Apply what you read:
1 – Using the stenciling guide, decide whether each statement agrees with it: (a) the guide recommends stenciling textured walls; (b) base coat paint should dry for at least 24 hours before stenciling; (c) spray adhesive is recommended for stenciling ceilings. Answer yes or no and quote the words of the guide that decide it.
2 – Answer these questions from the stenciling guide:
(a) What grit of sandpaper should be used to smooth wall repairs?
(b) Which tape does the guide name as an example of low tack painters tape?
(c) What does the term "flashing" describe?

Excerpt to read:
------------------------------------------------

Stenciling is easy when you follow a few basic guidelines!
If you properly prepare the surface to be stenciled and use the proper tools and techniques, your stenciling project should be a fun and rewarding experience. Not to mention how much money you can save with DIY decorating. Any mistakes are easily correctible so let’s go and stencil something!
What You’ll Need
  • Your Cutting Edge Stencil
  • Stencil Paint (latex or acrylics)
  • Base Coat Paint (for touch-ups)
  • Low Tack Painters Tape
  • Dense foam mini-roller(s)
  • Stencil Brushes (one for each color)
  • Paint Tray or Paper Plate
  • Paper Towels
  • Spray Adhesive (optional)
  • Cutting Edge Stencil Clip-on Level (optional)
  • Sample Board (cardboard or poster board) (optional)
Preparing Your Walls
Make sure that the walls or other surfaces you’ll be stenciling are properly prepared! It makes no sense to put your beautiful artwork over a poorly prepared surface. Walls should be clean, dust free and in good condition. Any cracks or chips should be repaired, filled, primed and painted prior to stenciling. Base coat paint should be allowed to dry for at least 24 hours before stenciling. We recommend a Flat sheen base coat paint for best results. You can stencil over eggshell sheen as well but the general rule is, the higher the sheen of the base coat, the more potential for paint seepage to occur. We do not recommend stenciling textured walls as paint seepage can occur. The use of spray adhesive is not necessary but for some more delicate stencils or stencils with large cutouts it can be helpful. Spray adhesive is recommended for ceiling stenciling. When stenciling Furniture we recommend that you first do any necessary repairs, gluing any loose pieces, filling any cracks and calking any gaps. Lightly sand, wipe with denatured alcohol, then prime (Stix, Kilz or Bin primers) and finally base coat your project with a flat sheen latex paint. Floors should be cleaned with TSP or good floor cleaner, primed with an adhesive primer such as Stix, Kilz or Bin and base coated with a good quality flat sheen latex paint.
Masking
When stenciling, we usually use a low tack painters tape such as 3M blue tape to avoid pulling up any base coat paint. Never mask over freshly dried paint - the tape will pull it up. For walls, mask off the baseboards, moldings, ceilings and those surfaces that will not be stenciled. Burnish (rub down) the edge of the tape for a cleaner line with less paint seepage. Always remove your masking tape slowly, pulling it an an angle.
A Few Words About Paints
Primer
If your walls are in need of repairs (cracks, holes, nail pops etc) first fill or spackle those areas, let them dry and then sand them smooth with fine (220) sand paper. Make sure you dust off the repairs before priming them. You can also wipe the repairs with a damp towel to remove any dust. Applying a Waterbased Drywall Primer to the repairs will help ensure good paint adhesion. Good paint adhesion is important because you will be taping the stencil to the wall and you want to prevent the tape from pulling off the base coat paint. Let the primer dry fully before applying

Base paint
At Cutting Edge Stencils, we recommend base coating your walls with a flat sheen, water based paint using a tight nap roller for a smooth finish. Flat sheen paints accept the stenciling better then shinier paints. Flat sheen paint is porous, so it grabs your stencil paint before it has time to seep (bleed) under the edge of your stencil resulting in a crisper print. Flat paints are easier to touch up as well. Because they are not shiny, they tend to blend better without flashing. (Flashing is a term that describes a difference in sheen that occurs when trying to touch up higher sheen paints such as a semi-gloss.) So if you ever make a mistake stenciling your walls, it’s easy to paint over the mistake with a flat sheen paint and then re-stencil the area with great results.

------------------------------------------------

Excerpted records:
DFT results

β-Ga2Se3 (space group Cc), Cu substituting for Ga (site 2 of 2), 1 in 12 by LDA (remark: doubtful: it includes the strain energy of another functional's geometry) => ΔE_sub 1.94 eV
In2AlAs3 (space group P1), substitutional Zn on the In site (site 1 of 4), 1 in 12 by HSE06 (remark: doubtful: the k-mesh, or the interpolation on it, may be too coarse) => ΔE_sub 0.83 eV
MgY2HfO6 (space group P21/c), substitutional N on the O site (site 3 of 3), 1 in 24 by PBEsol => ΔE_sub 5.62 eV
stannite Cu2HgGeS4 (space group I-42m), Pb substituting for Cu, 1 in 8 by SevenNet-0 (machine-learned potential) => ΔE_sub 0.69 eV
LaYGaAl (space group F-43m), substitutional Zn on the Al site, 1 in 16 by HSE06 => ΔE_sub 0.02 eV
Ca2LaRuO6 (space group Pc), substitutional Sr on the Ca site (6-fold site), 1 in 8 by r²SCAN (remark: not the ground state) => ΔE_sub 0.97 eV
TaNbW2Co8 (space group P3m1), Ni substituting for Co (site 2 of 4), 1 in 24 by PET-OMat-S (machine-learned potential) => ΔE_sub 0.06 eV
W3Mo3Al2 (space group R32), Ge substituting for Al, 1 in 8 by HSE06 => ΔE_sub 0.37 eV
Mg2La3In (space group C2/m), substitutional Tl on the In site, 1 in 4 by HSE06 => ΔE_sub 0.19 eV
Y2Ir3Si5 (space group C2/c), Zn substituting for Si (site 3 of 3), 1 in 20 by PBEsol => ΔE_sub 1.08 eV
wurtzite zinc(II) sulfide, substitutional Hf on the Zn site, 1 in 18 by HSE06 (remark: doubtful: it includes the strain energy of another functional's geometry) => ΔE_sub 1.82 eV
Ti2Mo2SeTe7 (space group P3m1), Bi substituting for Te (site 2 of 7), 1 in 21 by HSE06 (remark: doubtful: it includes the strain energy of another functional's geometry) => ΔE_sub 1.65 eV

------------------------------------------------

Per-task outputs:
1 –
(a) No: "We do not recommend stenciling textured walls as paint seepage can occur."
(b) Yes: "Base coat paint should be allowed to dry for at least 24 hours before stenciling."
(c) Yes: "Spray adhesive is recommended for ceiling stenciling."

2 –
(a) Fine (220) sandpaper.
(b) 3M blue tape.
(c) A difference in sheen that occurs when trying to touch up higher sheen paints such as a semi-gloss.